What the exercise asks> Copy out exactly the lines below that run from the one holding "Answer: strong-absorption edge at α = 10 × 10⁴ cm⁻¹ 4.012" to the one holding "nm is 1.788.", keeping both of those lines and no others.
Records provided section start
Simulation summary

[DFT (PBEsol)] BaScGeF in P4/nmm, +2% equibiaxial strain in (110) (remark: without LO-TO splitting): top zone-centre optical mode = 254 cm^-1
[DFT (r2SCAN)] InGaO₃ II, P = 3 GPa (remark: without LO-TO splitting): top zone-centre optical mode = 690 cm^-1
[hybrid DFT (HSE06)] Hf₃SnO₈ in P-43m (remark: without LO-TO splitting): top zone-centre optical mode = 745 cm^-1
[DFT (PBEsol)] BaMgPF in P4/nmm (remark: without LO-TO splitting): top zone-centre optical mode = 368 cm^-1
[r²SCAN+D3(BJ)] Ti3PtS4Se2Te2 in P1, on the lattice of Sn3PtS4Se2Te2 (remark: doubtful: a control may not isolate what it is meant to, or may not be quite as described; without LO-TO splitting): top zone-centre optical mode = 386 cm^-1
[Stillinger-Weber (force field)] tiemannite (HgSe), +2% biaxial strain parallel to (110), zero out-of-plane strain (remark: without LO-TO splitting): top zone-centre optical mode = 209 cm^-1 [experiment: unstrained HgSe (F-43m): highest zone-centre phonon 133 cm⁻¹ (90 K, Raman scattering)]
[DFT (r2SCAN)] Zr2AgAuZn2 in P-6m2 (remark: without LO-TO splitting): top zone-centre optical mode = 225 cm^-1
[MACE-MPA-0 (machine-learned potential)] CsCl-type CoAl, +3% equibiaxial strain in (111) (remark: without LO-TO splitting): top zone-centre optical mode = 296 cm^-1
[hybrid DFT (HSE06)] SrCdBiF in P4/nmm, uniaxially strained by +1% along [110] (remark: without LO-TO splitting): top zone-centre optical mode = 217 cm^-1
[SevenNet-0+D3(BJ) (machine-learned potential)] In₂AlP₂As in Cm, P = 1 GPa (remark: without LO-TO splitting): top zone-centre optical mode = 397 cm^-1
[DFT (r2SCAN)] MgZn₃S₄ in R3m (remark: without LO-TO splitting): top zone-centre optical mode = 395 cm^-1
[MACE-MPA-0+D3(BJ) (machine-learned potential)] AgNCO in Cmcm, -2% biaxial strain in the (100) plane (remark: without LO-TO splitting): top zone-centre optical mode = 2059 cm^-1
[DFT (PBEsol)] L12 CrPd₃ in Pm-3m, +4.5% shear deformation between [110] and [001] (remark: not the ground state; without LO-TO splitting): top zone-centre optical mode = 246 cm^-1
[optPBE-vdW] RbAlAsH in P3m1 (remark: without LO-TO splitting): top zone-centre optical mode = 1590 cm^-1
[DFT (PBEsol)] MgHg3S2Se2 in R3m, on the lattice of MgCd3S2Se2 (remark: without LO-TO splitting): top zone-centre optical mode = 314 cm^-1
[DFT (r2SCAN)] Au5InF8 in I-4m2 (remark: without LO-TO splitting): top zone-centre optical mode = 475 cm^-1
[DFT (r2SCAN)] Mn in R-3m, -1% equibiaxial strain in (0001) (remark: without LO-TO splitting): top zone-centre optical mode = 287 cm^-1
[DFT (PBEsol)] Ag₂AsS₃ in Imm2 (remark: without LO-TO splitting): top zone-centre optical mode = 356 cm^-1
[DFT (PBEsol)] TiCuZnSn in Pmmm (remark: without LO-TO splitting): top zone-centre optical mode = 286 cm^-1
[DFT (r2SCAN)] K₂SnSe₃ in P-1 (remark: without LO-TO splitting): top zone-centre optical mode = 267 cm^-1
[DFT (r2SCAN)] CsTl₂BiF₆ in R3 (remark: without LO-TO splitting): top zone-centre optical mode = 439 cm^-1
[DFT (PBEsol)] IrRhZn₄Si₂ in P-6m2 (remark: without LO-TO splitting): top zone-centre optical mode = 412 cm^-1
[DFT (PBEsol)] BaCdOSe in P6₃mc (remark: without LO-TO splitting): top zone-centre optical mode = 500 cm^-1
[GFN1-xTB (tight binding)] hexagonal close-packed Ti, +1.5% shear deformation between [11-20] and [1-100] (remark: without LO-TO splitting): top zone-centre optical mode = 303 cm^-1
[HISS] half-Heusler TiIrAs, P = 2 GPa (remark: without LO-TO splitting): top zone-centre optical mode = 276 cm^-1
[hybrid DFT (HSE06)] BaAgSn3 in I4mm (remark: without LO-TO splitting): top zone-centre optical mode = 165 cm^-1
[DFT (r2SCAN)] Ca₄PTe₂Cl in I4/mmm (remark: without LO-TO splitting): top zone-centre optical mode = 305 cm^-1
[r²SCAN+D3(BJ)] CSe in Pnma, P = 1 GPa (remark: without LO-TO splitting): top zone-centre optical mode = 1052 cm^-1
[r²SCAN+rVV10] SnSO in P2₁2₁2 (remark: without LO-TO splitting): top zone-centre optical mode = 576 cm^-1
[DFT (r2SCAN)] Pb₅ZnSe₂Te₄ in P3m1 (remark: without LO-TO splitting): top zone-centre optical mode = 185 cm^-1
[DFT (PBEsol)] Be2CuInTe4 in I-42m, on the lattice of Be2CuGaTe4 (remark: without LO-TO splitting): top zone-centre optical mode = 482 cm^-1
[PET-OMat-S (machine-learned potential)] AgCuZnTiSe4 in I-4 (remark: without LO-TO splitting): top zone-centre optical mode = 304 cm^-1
Records provided section end
Records provided section start
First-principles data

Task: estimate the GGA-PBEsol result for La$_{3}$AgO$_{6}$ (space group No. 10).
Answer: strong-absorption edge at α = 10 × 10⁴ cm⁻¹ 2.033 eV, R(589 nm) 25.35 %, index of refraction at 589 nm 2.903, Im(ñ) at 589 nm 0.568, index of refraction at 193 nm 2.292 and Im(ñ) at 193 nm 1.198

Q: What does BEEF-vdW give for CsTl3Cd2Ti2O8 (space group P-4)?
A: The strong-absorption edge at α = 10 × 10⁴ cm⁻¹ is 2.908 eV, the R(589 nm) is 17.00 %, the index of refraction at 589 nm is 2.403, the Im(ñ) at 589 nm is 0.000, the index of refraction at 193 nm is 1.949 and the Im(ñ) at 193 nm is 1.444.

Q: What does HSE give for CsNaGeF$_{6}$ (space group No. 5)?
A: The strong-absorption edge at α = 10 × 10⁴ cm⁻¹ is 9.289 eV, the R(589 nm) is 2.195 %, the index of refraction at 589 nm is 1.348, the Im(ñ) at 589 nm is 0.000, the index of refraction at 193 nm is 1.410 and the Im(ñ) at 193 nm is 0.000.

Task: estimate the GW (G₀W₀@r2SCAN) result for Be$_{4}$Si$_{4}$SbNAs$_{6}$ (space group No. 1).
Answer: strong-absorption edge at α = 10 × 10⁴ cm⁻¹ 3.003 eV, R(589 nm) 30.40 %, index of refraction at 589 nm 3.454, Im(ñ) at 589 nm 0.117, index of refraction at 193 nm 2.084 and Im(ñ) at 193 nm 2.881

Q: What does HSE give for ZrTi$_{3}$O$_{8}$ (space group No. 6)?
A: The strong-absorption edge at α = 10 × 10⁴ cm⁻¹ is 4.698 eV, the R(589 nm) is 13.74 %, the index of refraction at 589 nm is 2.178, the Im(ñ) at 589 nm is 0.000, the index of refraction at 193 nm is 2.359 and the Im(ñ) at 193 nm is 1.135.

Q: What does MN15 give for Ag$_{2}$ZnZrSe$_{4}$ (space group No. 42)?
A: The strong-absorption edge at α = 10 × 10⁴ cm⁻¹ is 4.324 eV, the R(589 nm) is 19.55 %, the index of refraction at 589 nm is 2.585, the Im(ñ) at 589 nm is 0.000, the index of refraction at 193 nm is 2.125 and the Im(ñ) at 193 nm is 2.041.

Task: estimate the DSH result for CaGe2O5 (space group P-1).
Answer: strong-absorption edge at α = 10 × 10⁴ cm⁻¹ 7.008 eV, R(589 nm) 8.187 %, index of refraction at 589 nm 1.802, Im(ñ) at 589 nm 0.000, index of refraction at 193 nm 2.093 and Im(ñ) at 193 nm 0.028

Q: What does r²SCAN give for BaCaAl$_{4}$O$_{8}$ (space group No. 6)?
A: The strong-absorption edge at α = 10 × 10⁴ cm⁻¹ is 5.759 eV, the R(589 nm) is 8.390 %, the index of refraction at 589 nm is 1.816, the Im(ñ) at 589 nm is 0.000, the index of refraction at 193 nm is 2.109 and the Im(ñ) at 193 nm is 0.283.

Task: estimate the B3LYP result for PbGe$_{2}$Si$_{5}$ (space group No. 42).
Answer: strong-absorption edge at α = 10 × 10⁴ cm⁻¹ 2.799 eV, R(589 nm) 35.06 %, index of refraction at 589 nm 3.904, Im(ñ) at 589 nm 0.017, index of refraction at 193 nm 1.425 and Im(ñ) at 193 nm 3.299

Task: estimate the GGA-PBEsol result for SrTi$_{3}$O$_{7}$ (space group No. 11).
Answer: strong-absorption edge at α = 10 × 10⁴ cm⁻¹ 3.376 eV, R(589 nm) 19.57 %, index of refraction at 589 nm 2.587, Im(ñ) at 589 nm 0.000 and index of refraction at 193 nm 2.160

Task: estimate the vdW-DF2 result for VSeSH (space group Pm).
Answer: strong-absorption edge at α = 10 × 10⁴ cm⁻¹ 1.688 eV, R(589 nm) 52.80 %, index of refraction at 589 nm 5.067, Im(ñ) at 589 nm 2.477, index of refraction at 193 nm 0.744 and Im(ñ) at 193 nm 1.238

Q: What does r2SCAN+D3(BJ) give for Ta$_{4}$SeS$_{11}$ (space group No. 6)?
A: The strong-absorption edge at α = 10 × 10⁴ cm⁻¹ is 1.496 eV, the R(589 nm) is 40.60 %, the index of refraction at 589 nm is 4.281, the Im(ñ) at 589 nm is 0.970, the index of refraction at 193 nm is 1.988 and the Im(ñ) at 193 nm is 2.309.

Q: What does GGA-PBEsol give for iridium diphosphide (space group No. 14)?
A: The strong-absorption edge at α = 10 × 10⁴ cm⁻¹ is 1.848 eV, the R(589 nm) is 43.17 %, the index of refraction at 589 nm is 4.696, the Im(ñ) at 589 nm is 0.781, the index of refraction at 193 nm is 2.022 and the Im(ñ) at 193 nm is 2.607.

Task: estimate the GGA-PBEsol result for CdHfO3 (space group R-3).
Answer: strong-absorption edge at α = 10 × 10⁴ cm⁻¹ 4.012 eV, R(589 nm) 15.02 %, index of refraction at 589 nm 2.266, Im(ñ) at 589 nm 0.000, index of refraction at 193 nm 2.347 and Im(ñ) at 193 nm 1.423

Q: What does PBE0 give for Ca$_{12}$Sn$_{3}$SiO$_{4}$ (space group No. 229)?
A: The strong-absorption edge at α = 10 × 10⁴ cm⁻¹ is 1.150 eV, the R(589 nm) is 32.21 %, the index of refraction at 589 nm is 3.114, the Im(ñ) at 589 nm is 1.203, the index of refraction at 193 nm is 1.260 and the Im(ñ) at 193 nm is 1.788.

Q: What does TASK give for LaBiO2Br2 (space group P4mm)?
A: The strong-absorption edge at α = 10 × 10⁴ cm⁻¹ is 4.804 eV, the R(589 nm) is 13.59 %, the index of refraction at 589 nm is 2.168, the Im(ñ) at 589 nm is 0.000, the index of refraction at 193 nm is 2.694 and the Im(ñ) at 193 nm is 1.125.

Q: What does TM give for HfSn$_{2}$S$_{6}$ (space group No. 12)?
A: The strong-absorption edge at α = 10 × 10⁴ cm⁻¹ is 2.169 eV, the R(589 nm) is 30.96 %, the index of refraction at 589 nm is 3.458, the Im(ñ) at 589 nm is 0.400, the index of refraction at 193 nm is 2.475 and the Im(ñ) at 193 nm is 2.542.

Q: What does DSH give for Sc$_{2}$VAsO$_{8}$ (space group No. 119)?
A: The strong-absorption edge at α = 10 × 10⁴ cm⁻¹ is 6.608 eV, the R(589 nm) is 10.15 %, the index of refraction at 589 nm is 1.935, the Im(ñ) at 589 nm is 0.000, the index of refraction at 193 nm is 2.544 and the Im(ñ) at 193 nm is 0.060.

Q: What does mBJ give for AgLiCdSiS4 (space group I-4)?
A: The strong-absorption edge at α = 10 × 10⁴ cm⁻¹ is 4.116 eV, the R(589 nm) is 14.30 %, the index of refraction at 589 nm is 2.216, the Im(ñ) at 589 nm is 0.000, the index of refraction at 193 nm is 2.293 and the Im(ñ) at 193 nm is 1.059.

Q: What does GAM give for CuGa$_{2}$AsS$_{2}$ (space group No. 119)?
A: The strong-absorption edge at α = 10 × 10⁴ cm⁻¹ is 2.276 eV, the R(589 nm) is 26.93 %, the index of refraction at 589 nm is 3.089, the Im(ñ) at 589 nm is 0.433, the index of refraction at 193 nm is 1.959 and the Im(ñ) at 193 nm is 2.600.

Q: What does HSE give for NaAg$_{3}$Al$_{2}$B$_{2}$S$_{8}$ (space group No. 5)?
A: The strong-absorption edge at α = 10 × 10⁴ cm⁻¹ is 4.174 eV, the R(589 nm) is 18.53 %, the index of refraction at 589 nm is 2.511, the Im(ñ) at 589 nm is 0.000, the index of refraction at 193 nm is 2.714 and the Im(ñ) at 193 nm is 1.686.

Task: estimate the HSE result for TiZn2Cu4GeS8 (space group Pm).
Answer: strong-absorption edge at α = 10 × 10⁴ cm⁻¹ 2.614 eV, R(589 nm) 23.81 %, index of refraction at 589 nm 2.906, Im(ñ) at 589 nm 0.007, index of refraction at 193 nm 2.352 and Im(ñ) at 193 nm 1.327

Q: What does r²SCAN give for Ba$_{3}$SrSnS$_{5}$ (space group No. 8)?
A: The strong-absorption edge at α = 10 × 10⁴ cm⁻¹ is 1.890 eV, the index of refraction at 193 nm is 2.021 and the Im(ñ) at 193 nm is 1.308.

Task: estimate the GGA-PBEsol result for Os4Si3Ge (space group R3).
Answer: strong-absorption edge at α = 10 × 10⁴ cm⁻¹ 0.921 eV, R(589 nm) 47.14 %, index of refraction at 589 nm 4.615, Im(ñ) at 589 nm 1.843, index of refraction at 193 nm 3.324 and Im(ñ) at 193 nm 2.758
Records provided section end
Records provided section start
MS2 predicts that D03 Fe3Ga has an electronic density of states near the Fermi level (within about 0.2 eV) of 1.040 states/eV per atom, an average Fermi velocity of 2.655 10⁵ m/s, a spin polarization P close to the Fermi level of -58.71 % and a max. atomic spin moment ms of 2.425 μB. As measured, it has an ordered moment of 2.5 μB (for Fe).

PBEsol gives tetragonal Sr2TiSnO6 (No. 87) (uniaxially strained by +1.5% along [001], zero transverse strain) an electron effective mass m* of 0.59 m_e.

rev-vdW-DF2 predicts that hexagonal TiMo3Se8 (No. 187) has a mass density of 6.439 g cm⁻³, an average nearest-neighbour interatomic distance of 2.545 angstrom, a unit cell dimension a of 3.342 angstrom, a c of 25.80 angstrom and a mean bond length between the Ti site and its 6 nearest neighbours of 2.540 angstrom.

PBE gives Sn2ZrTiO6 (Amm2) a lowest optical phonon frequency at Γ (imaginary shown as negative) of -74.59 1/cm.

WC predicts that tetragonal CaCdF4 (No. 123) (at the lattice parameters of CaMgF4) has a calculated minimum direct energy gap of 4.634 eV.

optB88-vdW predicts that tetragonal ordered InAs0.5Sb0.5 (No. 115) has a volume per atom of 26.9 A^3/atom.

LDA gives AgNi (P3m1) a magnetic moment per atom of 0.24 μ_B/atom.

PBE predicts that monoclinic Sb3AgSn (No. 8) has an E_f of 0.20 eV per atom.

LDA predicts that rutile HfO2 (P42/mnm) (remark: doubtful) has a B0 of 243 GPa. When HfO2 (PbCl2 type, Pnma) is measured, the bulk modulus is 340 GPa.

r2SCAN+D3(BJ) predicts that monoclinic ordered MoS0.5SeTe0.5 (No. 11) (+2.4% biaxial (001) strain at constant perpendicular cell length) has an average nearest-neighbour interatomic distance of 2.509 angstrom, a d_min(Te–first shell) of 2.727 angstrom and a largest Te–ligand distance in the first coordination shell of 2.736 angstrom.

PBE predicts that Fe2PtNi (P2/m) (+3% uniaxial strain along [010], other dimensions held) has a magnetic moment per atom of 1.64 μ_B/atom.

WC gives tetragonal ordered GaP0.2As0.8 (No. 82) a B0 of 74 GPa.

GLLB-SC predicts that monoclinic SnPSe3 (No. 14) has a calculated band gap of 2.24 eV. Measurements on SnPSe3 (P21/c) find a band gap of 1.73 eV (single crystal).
Records provided section end
Output>
Answer: strong-absorption edge at α = 10 × 10⁴ cm⁻¹ 4.012 eV, R(589 nm) 15.02 %, index of refraction at 589 nm 2.266, Im(ñ) at 589 nm 0.000, index of refraction at 193 nm 2.347 and Im(ñ) at 193 nm 1.423

Q: What does PBE0 give for Ca$_{12}$Sn$_{3}$SiO$_{4}$ (space group No. 229)?
A: The strong-absorption edge at α = 10 × 10⁴ cm⁻¹ is 1.150 eV, the R(589 nm) is 32.21 %, the index of refraction at 589 nm is 3.114, the Im(ñ) at 589 nm is 1.203, the index of refraction at 193 nm is 1.260 and the Im(ñ) at 193 nm is 1.788.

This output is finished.